For Radha, dinner is served at 7. She crouches down behind a shed, a good distance from her house, then waits. She knows what the menu will be: boiled rice, the same as yesterday and the day before. She knows that it will be her little sister who will serve it, throwing the rice onto her plate from a height, the way you would feed a dog.
In Jamu, Radha’s village in western Nepal, her status is lower than a dog’s, because she is menstruating. She is only 16, yet, for the length of her period, Radha can’t enter her house or eat anything but boiled rice. She can’t touch other women – not even her grandmother or sister – because her touch will pollute them.

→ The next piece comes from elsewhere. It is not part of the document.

DFT results

Compound	Symmetry	Method	Lattice constant a [Å]	Lattice constant c [Å]	Density [g/cm³]	Mean distance to the nearest neighbour [Å]	expt.
Ti6AlSiC4	P-6m2	DFT-PBEsol	3.049	18.03	4.467	2.202	Ti3Si0.5Al0.5C2 (alloy, P63/mmc): density 4.35 g/cm³ (polycrystal, 298 K)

If she touches a man or a boy, he will start shivering and sicken. If she eats butter or buffalo milk, the buffalo will sicken too and stop milking. If she enters a temple or worships at all, her gods will be furious and take their revenge, by sending snakes or some other calamity.
Here, menstruation is dirty, and a menstruating girl is a powerful, polluting thing. A thing to be feared and shunned.
After dinner, Radha prepares for bed. Darkness falls fast in Jamu and without mains electricity, the villagers follow old rhythms and sleep with the dark. Radha’s parents are both migrant workers in India, so she lives with her grandmother. Their house has a solar-powered light, as does the one opposite, where I’m staying with my travelling companions: the Communications and Gender Officer for WaterAid Nepal and our photographer.